IBM® is a registered trademark of International Business Machines Corporation, Armonk, N.Y., U.S.A. S/390, Z900 and z990 and other names used herein may be registered trademarks, trademarks or product names of International Business Machines Corporation or other companies.
This invention relates generally to computer systems, and more particularly, to computer systems providing floating-point operations.
One of the key performance factors in designing high performance floating-point units (FPUs) is the number of cycles required to resolve a dependency between two successive operations. For example, an overall latency for a fused multiply-add operation may be seven cycles with a throughput of one operation per cycle per FPU. In this type of pipeline, it is typical that an operation that is dependent on the result of the prior operation will have to wait the whole latency of the first operation before starting (in this case seven cycles).
Currently, some FPUs perform fused multiply-add operations that support limited cases of data dependent operations by delaying the dependent operations until after the rounded intermediate result is calculated. For example, U.S. Pat. No. 4,999,802 to Cocanougher et al., of common assignment herewith, depicts a mechanism for allowing an intermediate result prior to rounding to be transmitted to a new dependent instruction and later corrected in the multiplier. This mechanism supports an intermediate result prior to rounding to be fed back to the multiplier for double precision data.

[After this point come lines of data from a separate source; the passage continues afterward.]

Simulation summary

orthorhombic Ga3AlAs4 (space group Amm2), -3% uniaxial strain along [001] by GGA-PBEsol → theoretical band gap 0.4 eV; vs measured: Ga0.75Al0.25As (alloy, F-43m): band gap = 1.81 eV (film, 300 K, direct, reflectivity)
Mn2Co3Ni3 (space group P-4m2), -1% uniaxial strain along [001] by MACE-MPA-0 (machine-learned potential) → energy relative to the unstrained cell 0.608 meV/atom, uniaxial stress, positive in tension -1.666 GPa
δ-tantalum nitride (space group Fm-3m) by GGA-PBE (remark: doubtful) → density of states within about 0.2 eV of the Fermi level 0.384 states/eV per atom
cementite-type tricobalt carbide by LDA → magnetic moment 0.7 μB per atom
triclinic Ge2HfSiN4O2 (space group P1), +2% uniaxial strain along [010] by HSE06@PBE → theoretical smallest direct gap 4.118 eV
orthorhombic Li6Cl5I (space group Cmmm) by PET-OMat-S (machine-learned potential) → lowest optical phonon at the zone centre (negative if imaginary) -100.4 cm⁻¹
hexagonal RbLi4La (space group P6/mmm), -3% uniaxial strain along [0001] by MACE-MPA-0 (machine-learned potential) (remark: without LO-TO splitting) → highest zone-center phonon 263 cm⁻¹
cubic Ga2Ge2O7 (space group Fd-3m) by MS2 (remark: doubtful: it includes the strain energy of another functional's geometry) → formation energy -1.6 eV per atom
copper by r²SCAN → elastic constant C44 91.54 GPa; vs measured: C44 = 75.1 GPa (A1, single crystal, 298 K, adiabatic)
hexagonal Pt6Au5Zn (space group P-6m2) by PW91 (remark: doubtful: it includes the strain energy of another functional's geometry) → formation energy 0.0 eV per atom
hexagonal manganese telluride, spins alternating (10-10) planes by GGA-PBE → magnetic moment 0.0 μB per atom
monoclinic Sc2Ti2O7 (space group C2/m), -0.75% uniaxial strain along [100] by GGA-PBEsol (remark: doubtful) → electron effective mass 2.89 electron masses
willemite-II silicon nitride, +1.5% biaxial strain in the (111) plane by GGA-PBE → lattice constant a 6.543 Å, density 3.328 g/cm³, mean distance to the nearest neighbour 1.765 Å, shortest distance from N to its first shell of neighbours 1.763 Å, longest distance from N to its first shell of neighbours 1.778 Å, strain normal to the (111) plane -0.604 %; vs measured: unstrained Si3N4 (β, P63/m): density = 3.187 g/cm³ (calculated from lattice constants)
lonsdaleite (carbon), -1% biaxial strain in the (0001) plane by GGA-PBEsol → hole mass (harmonic mean over directions) 0.448 m_e, energy relative to the unstrained cell 4.560 meV/atom, mean in-plane stress, positive in tension -14.12 GPa; vs measured: unstrained C (diamond, Fd-3m): hole mass = 1.1 m_e (300 K)
trigonal InAl2BP4 (space group P3m1), -0.75% uniaxial strain along [0001] by GGA-PBEsol → lowest optical phonon at the zone centre (negative if imaginary) 47.78 cm⁻¹
rhombohedral Hf2Ti3N5 (space group R-3m), +1% biaxial strain in the (0001) plane by CHGNet 0.3.0 (machine-learned potential) → volume 11 Å³ per atom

Computed values

The recoil ejection of O from the surface of (100) face of NiO with no adsorbed species (7.579 eV O recoil perpendicular to and away from the surface, outermost site, 5 O–Ni surface bonds, cell area 1.38 nm², 0 K, one run) was studied in r2SCAN molecular dynamics, where its out-of-plane kinetic energy of the oxygen atom at 67.01 fs equals 0.62 eV and its out-of-plane kinetic energy of the oxygen atom at 88.01 fs equals 0.45 eV.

Further improvements in performance could be achieved by providing early feed back for multiple data types (i.e. single precision and double precision) and by allowing a dependency in both the multiplier input operands, as well as the addend input operand.
Exemplary embodiments of the present invention include a system for performing floating point arithmetic operations. The system includes an input register adapted for receiving an operand. The system also includes computer instructions for performing single precision incrementing of the operand in response to determining that the operand is single precision, that the operand requires the incrementing based on the results of a previous operation and that the previous operation did not perform the incrementing. The operand was created in the previous operation. The system further includes instructions for performing double precision incrementing of the operand in response to determining that the operand is double precision, that the operand requires the incrementing based on the results of the previous operation and that the previous operation did not perform the incrementing.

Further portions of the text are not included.